Exercise instructions: Wherever a line holds the word "between", copy that line from the data.

── The data

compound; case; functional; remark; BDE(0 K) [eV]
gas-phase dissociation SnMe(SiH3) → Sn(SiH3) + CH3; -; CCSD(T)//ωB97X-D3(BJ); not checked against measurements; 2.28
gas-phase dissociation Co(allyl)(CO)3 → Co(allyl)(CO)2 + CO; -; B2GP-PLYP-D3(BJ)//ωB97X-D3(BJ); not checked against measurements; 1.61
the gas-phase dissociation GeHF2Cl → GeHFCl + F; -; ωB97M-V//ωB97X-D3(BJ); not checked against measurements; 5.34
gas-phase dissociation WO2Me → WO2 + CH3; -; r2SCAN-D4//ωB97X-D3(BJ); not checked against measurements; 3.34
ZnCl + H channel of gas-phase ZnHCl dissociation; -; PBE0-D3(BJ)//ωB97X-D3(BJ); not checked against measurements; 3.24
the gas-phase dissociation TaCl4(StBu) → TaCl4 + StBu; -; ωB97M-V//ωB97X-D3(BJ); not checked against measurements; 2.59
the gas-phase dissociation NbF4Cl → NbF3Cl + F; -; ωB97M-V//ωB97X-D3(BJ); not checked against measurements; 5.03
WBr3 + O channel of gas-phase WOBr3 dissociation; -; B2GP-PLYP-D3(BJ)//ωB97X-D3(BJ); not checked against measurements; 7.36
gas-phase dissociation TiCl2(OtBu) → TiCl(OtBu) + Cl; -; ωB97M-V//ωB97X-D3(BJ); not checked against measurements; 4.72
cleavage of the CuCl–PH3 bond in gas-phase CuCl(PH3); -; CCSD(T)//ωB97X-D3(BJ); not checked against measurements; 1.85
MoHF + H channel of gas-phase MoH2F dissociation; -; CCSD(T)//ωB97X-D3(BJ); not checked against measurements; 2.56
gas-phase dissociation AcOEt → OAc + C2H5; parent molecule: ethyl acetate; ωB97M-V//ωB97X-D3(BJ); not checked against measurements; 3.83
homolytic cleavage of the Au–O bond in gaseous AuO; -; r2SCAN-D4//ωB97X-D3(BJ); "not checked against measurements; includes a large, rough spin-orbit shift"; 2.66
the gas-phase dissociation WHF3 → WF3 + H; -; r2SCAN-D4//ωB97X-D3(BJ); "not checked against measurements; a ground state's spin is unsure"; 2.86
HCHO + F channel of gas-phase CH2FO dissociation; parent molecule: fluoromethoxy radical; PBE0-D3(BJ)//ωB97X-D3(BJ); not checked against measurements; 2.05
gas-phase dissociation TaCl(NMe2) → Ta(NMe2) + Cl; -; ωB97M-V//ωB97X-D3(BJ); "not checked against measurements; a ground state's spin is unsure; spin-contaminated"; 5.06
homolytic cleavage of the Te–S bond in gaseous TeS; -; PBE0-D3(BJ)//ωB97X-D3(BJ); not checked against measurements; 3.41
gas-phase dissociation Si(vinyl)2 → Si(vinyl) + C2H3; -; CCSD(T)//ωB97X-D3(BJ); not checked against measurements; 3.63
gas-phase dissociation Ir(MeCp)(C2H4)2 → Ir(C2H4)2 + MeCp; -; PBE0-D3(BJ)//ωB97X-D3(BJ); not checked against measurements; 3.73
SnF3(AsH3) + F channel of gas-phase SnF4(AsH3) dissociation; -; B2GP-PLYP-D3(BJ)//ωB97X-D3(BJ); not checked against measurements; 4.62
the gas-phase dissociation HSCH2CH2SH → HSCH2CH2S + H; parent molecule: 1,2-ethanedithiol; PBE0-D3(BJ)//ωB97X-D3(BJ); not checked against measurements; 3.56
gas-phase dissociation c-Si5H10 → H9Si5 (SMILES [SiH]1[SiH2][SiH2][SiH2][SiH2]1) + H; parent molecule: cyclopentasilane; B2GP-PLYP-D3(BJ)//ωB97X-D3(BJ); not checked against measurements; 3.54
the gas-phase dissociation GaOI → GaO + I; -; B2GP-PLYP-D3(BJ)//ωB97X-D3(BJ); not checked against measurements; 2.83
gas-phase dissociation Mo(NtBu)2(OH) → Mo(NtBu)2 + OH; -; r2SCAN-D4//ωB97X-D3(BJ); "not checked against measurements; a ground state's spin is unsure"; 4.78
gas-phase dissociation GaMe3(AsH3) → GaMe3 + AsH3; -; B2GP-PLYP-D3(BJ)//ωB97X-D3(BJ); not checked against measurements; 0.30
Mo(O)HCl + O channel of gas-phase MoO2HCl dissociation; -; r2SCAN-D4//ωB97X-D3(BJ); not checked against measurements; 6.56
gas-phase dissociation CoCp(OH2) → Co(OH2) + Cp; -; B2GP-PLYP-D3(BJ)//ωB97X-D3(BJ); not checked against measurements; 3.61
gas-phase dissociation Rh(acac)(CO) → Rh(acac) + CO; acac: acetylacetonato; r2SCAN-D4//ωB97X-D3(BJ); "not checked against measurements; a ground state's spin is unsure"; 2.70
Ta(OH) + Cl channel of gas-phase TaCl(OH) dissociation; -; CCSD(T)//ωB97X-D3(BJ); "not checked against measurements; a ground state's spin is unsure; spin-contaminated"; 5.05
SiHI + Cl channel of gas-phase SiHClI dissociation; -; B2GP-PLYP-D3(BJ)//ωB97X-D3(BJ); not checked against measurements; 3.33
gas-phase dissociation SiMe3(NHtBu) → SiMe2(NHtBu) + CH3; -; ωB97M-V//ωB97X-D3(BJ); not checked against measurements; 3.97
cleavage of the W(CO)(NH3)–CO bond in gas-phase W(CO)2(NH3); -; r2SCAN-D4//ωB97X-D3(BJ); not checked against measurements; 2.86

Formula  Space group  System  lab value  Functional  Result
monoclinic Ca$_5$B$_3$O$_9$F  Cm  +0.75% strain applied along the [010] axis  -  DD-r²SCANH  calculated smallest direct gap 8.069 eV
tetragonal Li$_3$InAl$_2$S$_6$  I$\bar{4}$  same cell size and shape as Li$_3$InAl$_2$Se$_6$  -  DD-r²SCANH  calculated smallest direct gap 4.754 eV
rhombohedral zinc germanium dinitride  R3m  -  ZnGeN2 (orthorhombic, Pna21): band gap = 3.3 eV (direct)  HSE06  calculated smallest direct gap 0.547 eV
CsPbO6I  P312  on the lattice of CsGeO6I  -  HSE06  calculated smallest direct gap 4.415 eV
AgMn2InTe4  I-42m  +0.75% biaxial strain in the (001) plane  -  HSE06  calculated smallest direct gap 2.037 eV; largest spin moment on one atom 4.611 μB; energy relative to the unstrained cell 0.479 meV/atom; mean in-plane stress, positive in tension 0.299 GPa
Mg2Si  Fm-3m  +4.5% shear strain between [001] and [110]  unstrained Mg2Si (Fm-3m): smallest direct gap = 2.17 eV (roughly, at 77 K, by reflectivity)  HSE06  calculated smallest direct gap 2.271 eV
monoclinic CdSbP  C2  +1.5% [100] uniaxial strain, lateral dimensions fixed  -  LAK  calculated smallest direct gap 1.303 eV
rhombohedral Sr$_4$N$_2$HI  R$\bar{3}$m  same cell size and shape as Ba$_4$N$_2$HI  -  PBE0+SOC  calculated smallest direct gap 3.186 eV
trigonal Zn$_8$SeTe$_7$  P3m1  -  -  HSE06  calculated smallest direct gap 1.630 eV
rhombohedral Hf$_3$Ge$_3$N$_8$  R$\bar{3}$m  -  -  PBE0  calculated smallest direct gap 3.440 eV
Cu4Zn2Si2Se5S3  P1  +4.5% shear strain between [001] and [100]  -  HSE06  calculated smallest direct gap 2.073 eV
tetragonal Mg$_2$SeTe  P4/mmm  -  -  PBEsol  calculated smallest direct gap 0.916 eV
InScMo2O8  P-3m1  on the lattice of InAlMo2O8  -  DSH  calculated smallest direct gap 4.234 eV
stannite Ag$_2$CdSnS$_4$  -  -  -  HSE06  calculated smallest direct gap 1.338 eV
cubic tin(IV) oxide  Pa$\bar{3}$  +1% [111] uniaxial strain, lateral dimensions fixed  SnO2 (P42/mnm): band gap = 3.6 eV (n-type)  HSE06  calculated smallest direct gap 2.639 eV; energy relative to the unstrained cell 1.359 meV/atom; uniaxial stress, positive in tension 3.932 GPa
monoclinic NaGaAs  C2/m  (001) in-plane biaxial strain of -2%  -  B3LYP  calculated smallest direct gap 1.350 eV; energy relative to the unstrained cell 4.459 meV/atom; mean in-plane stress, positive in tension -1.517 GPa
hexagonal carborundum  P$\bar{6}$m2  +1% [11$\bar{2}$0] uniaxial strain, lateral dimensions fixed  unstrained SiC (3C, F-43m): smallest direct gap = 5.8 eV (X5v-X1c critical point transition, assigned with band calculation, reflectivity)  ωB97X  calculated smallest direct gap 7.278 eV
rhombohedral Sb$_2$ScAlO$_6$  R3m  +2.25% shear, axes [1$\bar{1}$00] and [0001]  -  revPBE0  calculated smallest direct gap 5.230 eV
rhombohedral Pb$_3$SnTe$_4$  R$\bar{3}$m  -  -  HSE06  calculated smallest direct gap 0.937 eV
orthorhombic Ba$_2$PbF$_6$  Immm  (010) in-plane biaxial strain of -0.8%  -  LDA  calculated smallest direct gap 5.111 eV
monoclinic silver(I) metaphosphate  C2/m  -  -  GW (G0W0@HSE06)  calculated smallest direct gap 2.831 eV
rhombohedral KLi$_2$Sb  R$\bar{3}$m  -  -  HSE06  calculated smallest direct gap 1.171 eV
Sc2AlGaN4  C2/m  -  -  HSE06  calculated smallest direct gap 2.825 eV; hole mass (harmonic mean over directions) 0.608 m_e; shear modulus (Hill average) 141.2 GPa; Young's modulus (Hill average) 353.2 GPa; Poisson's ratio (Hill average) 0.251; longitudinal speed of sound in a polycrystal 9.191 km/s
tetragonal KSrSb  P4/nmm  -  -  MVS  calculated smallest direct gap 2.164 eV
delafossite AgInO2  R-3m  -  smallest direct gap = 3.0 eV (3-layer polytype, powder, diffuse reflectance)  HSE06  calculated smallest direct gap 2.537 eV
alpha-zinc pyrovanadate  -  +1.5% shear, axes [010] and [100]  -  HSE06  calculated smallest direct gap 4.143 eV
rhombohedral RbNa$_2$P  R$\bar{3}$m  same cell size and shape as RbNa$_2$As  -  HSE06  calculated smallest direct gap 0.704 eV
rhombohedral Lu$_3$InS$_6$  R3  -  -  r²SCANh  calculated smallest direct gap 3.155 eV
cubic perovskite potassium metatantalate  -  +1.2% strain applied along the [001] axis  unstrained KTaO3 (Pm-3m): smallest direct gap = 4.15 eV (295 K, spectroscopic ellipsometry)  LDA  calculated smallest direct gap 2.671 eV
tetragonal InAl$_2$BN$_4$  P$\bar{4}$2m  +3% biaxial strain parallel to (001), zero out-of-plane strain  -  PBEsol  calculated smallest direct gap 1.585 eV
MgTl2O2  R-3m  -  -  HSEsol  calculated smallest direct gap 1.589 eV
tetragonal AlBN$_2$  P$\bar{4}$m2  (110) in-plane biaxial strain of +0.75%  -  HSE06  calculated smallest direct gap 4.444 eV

────

Your response:
Mg2Si  Fm-3m  +4.5% shear strain between [001] and [110]  unstrained Mg2Si (Fm-3m): smallest direct gap = 2.17 eV (roughly, at 77 K, by reflectivity)  HSE06  calculated smallest direct gap 2.271 eV
Cu4Zn2Si2Se5S3  P1  +4.5% shear strain between [001] and [100]  -  HSE06  calculated smallest direct gap 2.073 eV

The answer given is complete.